Here are some of my own pretentious dullnesses written as part of the class exercises.

They are the Autumn sequence from a block based on the seasons . Each season had 5 haikus devoted to it under the group's overall heading of Love the Magician-- some twenty -one haikus in all :

a. season and colour

b. animal sound or movement

c. The Bell-- a special image for me

d. Nature or stars or sky

e. Personal love

I would not have put them up , but for the Lazy Writers segment giving a title -- and here was a perfect chance to be lazy and use something from the far past


Autumn Haikus

a.

Perfection wavers.

Gold has begun to tarnish.

Autumn is passing .

b.

Engulfing machines

stretch wide mechanical maws;

swallow the harvest.

c.

Dry tinklings of leaves

haphazardly falling, drown

Autumn’s untuned bell.

d.

Dipping and swaying

moving like tongues of gold flame

trees bend with the wind.

e.

The carpet of leaves

dying in silence , deadens

the passing of love.

Reviews
Ah
Written by ellipinnock (1753 comments posted) 7th September 2006
A lazy, lazy writers entry, how fitting!

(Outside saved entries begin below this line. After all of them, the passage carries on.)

Al(001) bonded to N-terminated Ti₃AlN(001) (antiperovskite structure); ML-r2SCAN+rVV10 (remark: this method failed a lab check); work of separation (WoS): 2.33 J m-2
Sn(100) on Pt2Si(101) (ThH2 structure); ML-r2SCAN+rVV10 (remark: this method failed a lab check); work of separation (WoS): 1.93 J m-2
Cd(0001) on Mo2C(111) (ζ-Fe2N structure); ML-r2SCAN+rVV10 (remark: this method failed a lab check); work of separation (WoS): 2.27 J m-2
Mg(0001) bonded to RuO₂(101) (rutile structure); ML-r2SCAN+rVV10 (remark: this method failed a lab check); work of separation (WoS): 3.53 J m-2
Pt₃Sn(111) bonded to CdF₂(110) (fluorite structure); ML-r2SCAN+rVV10 (remark: this method failed a lab check); work of separation (WoS): 1.02 J m-2
Pt(111) on RuSi(110) (caesium chloride structure); ML-r2SCAN+rVV10 (remark: this method failed a lab check); work of separation (WoS): 4.24 J m-2
Ru(0001) bonded to CoSi(110) (FeSi structure); ML-r2SCAN+rVV10 (remark: this method failed a lab check); work of separation (WoS): 4.27 J m-2
Os(0001) bonded to Y₂Si₂O₇(111) (thortveitite structure); ML-r2SCAN+rVV10 (remark: this method failed a lab check); work of separation (WoS): 1.16 J m-2
Hf(0001) on Mo2N(001) (anti-anatase structure); ML-r2SCAN+rVV10 (remark: this method failed a lab check); work of separation (WoS): 4.40 J m-2
CuZn(110) bonded to TiSi(110) (FeB structure); ML-r2SCAN+rVV10 (remark: this method failed a lab check); work of separation (WoS): 2.53 J m-2
Ni(001) bonded to Mo₅Si₃(101) (W5Si3 structure); ML-r2SCAN+rVV10 (remark: this method failed a lab check); work of separation (WoS): 4.63 J m-2
Re(0001) bonded to MoB(112) (α-MoB structure); ML-r2SCAN+rVV10 (remark: this method failed a lab check); work of separation (WoS): 5.05 J m-2
W(110) on WSi-ended W5Si3(110) (W5Si3 structure); ML-r2SCAN+rVV10 (remark: this method failed a lab check); work of separation (WoS): 5.30 J m-2
AgMg(110) bonded to Li₃PO₄(110) (lithiophosphate structure); ML-r2SCAN+rVV10 (remark: this method failed a lab check); work of separation (WoS): 0.46 J m-2
Cu₃Au(111) bonded to Ta₃N₅(110) (pseudobrookite structure); ML-r2SCAN+rVV10 (remark: this method failed a lab check); work of separation (WoS): 1.37 J m-2
Be(0001) on WO3(001) (monoclinic tungsten trioxide structure); ML-r2SCAN+rVV10 (remark: this method failed a lab check); work of separation (WoS): 1.12 J m-2
CuPd(110) bonded to Ti₂N(101) (anti-rutile structure); ML-r2SCAN+rVV10 (remark: this method failed a lab check); work of separation (WoS): 3.43 J m-2
Pt(111) bonded to Ti-terminated Ti₃AlC₂(0001) (312 MAX structure); ML-r2SCAN+rVV10 (remark: this method failed a lab check); work of separation (WoS): 6.12 J m-2
CoAl(110) bonded to WB(110) (α-MoB structure); ML-r2SCAN+rVV10 (remark: this method failed a lab check); work of separation (WoS): 3.82 J m-2
NiAl(110) on Ca-ended CaZrO3(010) (orthorhombic perovskite structure); ML-r2SCAN+rVV10 (remark: this method failed a lab check); work of separation (WoS): 1.28 J m-2
Ba(110) bonded to Sc-terminated ScB₂(0001) (aluminium diboride structure); ML-r2SCAN+rVV10 (remark: this method failed a lab check); work of separation (WoS): 1.33 J m-2
CuPd(110) bonded to Sc₂Si₂O₇(110) (thortveitite structure); ML-r2SCAN+rVV10 (remark: this method failed a lab check); work of separation (WoS): 0.90 J m-2
Pb(111) on Al-ended Ti2AlC(0001) (211 MAX structure); ML-r2SCAN+rVV10 (remark: this method failed a lab check); work of separation (WoS): 1.23 J m-2
NiAl(110) on Pd-ended PdCoO2(0001) (delafossite structure); ML-r2SCAN+rVV10 (remark: this method failed a lab check); work of separation (WoS): 4.77 J m-2
Re(0001) bonded to SiO₂(101) (α-cristobalite structure); ML-r2SCAN+rVV10 (remark: this method failed a lab check); work of separation (WoS): 0.41 J m-2
Hf(0001) bonded to B-terminated Mo₂B(001) (CuAl2 structure); ML-r2SCAN+rVV10 (remark: this method failed a lab check); work of separation (WoS): 4.96 J m-2
Bi(0001) bonded to ZrO₂(001) (tetragonal zirconia structure); ML-r2SCAN+rVV10 (remark: this method failed a lab check); work of separation (WoS): 0.35 J m-2
Au(001) on NiSi(111) (MnP structure); ML-r2SCAN+rVV10 (remark: this method failed a lab check); work of separation (WoS): 2.62 J m-2
AgMg(110) bonded to GeO₂(100) (rutile structure); ML-r2SCAN+rVV10 (remark: this method failed a lab check); work of separation (WoS): 1.55 J m-2
Bi(0001) on MoO3(100) (molybdite structure); ML-r2SCAN+rVV10 (remark: this method failed a lab check); work of separation (WoS): 0.42 J m-2
NiAl(110) bonded to WSi₂(101) (molybdenum disilicide structure); ML-r2SCAN+rVV10 (remark: this method failed a lab check); work of separation (WoS): 3.16 J m-2
Re(0001) bonded to BN(110) (zinc blende structure); ML-r2SCAN+rVV10 (remark: this method failed a lab check); work of separation (WoS): 2.29 J m-2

Q: What does ML-r2SCAN+rVV10 with HSE06 band edges give for the 4H-type SiC(10−10)–Ti(0001) interface?
A: The electron barrier is 1.4 eV.

Q: What does ML-r²SCAN give for Sr2BPt8C (0001) (P-3, trigonal)?
A: The surface energy is 1.2 J/m2.

Task: estimate the ML-r²SCAN result for TiZn8Cu14SnPt7 (P63/mmc).
Answer: predicted band gap 0.0 eV

Task: estimate the ML-r²SCAN result for CeLi2Rb2O4 (C2/m, monoclinic) (remark: without LO-TO splitting).
Answer: top optical phonon 614 cm-1

Task: estimate the ML-RPBE result for Pt6Ir3Ga2Mg5Li (001) (I4mm, tetragonal).
Answer: adsorption energy of OOH by RPBE 3.4 eV

Task: estimate the ML-r²SCAN result for Ti2TaSi2Ge4 (P1, triclinic).
Answer: shear modulus 110 GPa

Task: estimate the ML-r²SCAN result for AlCuGeTe4 (I-4, tetragonal) (temperature: 300).
Answer: mean lattice thermal conductivity with one isotope of each element at 300 K by the Boltzmann equation in r2SCAN 5 W/(m K)

Task: estimate the ML-r2SCAN+rVV10 result for the Na2O(110)–Co(0001) interface (remark: this method failed a lab check).
Answer: work of separation 1.2 J/m²

Task: estimate the ML-HSE result for LaTl3O4Se2 (C2/m).
Answer: energy of formation -1.3 eV/atom

Q: What does ML-r²SCAN give for melt-quenched amorphous Mo44B38Ti11Ni7 (remark: a learned potential made the glass)?
A: The density is 7.9 g/cm³.

Q: What does ML-r2SCAN+rVV10 give for IrP2O5 (C2/m, monoclinic)?
A: The predicted band gap is 0.8 eV.

Q: What does ML-r2SCAN with hybrid band edges give for a-Si0.9Al0.1O0.43N1.01 deposited on Si (remark: a learned potential made the glass; this method failed a lab check)?
A: The electron barrier is 2.0 eV.

Q: What does ML-r²SCAN give for Ga3Zn6TiTaSi3 (Cm, monoclinic)?
A: The bulk modulus is 105 GPa.

Q: What does ML-r2SCAN+U+rVV10 give for CoS2O8 (C2/m, monoclinic)?
A: The bulk modulus is 23 GPa.

Task: estimate the ML model of the study of adsorption in HSE06 (starting from r2SCAN's structures) result for the (0001) surface of FeHfTe2 (P3m1).
Answer: adsorption energy of N by HSE06 1.3 eV

Task: estimate the ML-r²SCAN result for amorphous Ni50B42Hf8 oxide (remark: a learned potential made the glass).
Answer: static dielectric constant 9

Q: What does ML-r2SCAN with HSE06 band edges give for sulfur-site phosphorus (P_S) in Hg2CdGe3S9 (P21/c, monoclinic) (under the most favorable growth conditions for the defect) (remark: further charges may be stable)?
A: The formation energy with Fermi level in mid gap is 1.3 eV.

Task: estimate the ML-r²SCAN result for TaY2BiO8 (Cmmm, orthorhombic).
Answer: mean electron mass 0.5 m_e

Q: What does ML-r2SCAN+rVV10 with HSE06 band edges give for a trigonal Si3N4(10-10)/BeSe(110) junction, coincidence cell 2?
A: The valence offset (film less substrate) is -1.1 eV.

Task: estimate the ML-HSE result for FeCaOS (001) (Cmc21, orthorhombic) (from the bulk band edges).
Answer: ionization energy 4.9 eV

Q: What does ML-HSE give for Hg2ZnB3F15 (0001) (P-31m, trigonal) (from the bulk band edges)?
A: The ionization energy is 10.7 eV.

Task: estimate the ML-HSE06 + SOC result for the junction between Si0.15625Ge0.75Sn0.09375 and AlAs1−xPx (x = 0.6875) on a (001) GaAs substrate (remark: this method failed a lab check).
Answer: electron barrier from the first layer into the second -0.3 eV

Task: estimate the ML-r²SCAN result for PtNi3Te8 (C2/m, monoclinic).
Answer: phonon-limited resistivity at 300 K 28 μΩ cm

Task: estimate the ML-HSE06 + SOC result for the junction between In0.5Al0.3125Ga0.1875As and In0.0625Al0.9375As0.9375Sb0.0625 on a (110) InP substrate (remark: this method failed a lab check).
Answer: electron barrier from the first layer into the second 0.5 eV

Q: What does ML-r2SCAN with HSE06 band edges give for In on Na's site in Cs2NaInF6 (Fm-3m) (remark: further charges may be stable)?
A: The transition level above valence band (+1/0) is 5.6 eV.

Q: What does ML-r²SCAN give for Nb2BaO6 (Cm, monoclinic) (temp. 300 K)?
A: The isotopically pure lattice thermal conductivity is 2.5 W/(m K).

Q: What does ML-r²SCAN give for BaBi on top of a-Al2O3 (remark: a learned potential made the glass)?
A: The unrelaxed work of separation is 1.4 J/m².

Task: estimate the ML-r2SCAN+rVV10 result for the CuAu3(100)/InSb(110) interface (remark: this method failed a lab check).
Answer: work of separation 1.6 J/m²

Q: What does ML-r²SCAN give for HfFe2SiC (Cmcm)?
A: The plasma frequency is 2.1 eV.

Q: What does ML-r2SCAN with HSE06's shift give for glassy Se89Zn7Ge4 (remark: a learned potential made the glass; this method failed a lab check)?
A: The predicted Tauc gap is 1.4 eV.

Q: What does ML-r2SCAN+rVV10 with HSE06 band edges give for aluminum-site lanthanum (La_Al) in Al2InSb3 (Cc, monoclinic) (under the most favorable growth conditions for the defect) (remark: further charges may be stable)?
A: The formation energy with Fermi level in mid gap is 2.3 eV.

Task: estimate the ML-r2SCANh result for BiLaO4 (P21/c, monoclinic).
Answer: static permittivity 18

I quite like the odd haiku; short, sweet and to the point. I think d is my favourite out of this set, I love the image. Tho it does remind me that summer is on the way out (over here at least!) :cry  
 
Elli

Written by Phil (6730 comments posted) 7th September 2006
Haikus are really not my thing, but I liked C, particularly line 3. 
 
Still struggling for September lazy writer. Too busy to be lazy at the moment! 
 
Phil.
Studying poetry form
Written by Josie (2785 comments posted) 9th September 2006
I know they have to study style and form in connection with poetry, but we never did. Perhaps we should have done so, but I sometimes think that when things are dissected, they are not fun any more. I don't know if others think this. It was the same with Shakespeare. It was never meant to be dissected, but just enjoyed. Your above attempt was good though - but it is not my style, obviously. ha ha
Haiku Horay!
Written by mishmish (389 comments posted) 9th September 2006
I thought these 5 haikus really worked well, embracing the aspects of autumn and brought the new season into focus for me. 
 
They encapsulated the colours, the sounds, the movements we come to expect from Autumn. 
 
Really good Brian, I thoroughly enjoyed reading these. 
 
Well done... 
 
best wishes 
 
mish x
thank you......
Written by brook_rivers (484 comments posted) 10th September 2006
for your lazy writers contribution. 
 
I must say that i Haiku's are not my favourite form of poetry but I really enjoyed this set.  
There were several beautiful lines in there: 
 
Gold has begun to tarnish 
haphazardly falling 
moving like tongues of gold flame 
The carpet of leaves  
 
i especially liked the repetition of the colour of gold as it really symbolised autumn for me & i also enjoyed the way that the poem moved through the beginning to the end of autumn. 
 
well done 
 
brook  
 
:)
reviewing patterjack
Written by patterjack (1196 comments posted) 12th September 2006
I trust that is permissible ? You are all more flattering than I ! 
 
Thank you -- but here is my own review . 
 
cliche collector 
wearing out phrases and words 
writer of haikus . 
 
patterjack
New to haikus
Written by Talisker (1326 comments posted) 10th October 2006
But I like all of these. Especially B. 
 
Remind me of some little poems I read by Duncan Glen. I sold the book when I was even harder up than now!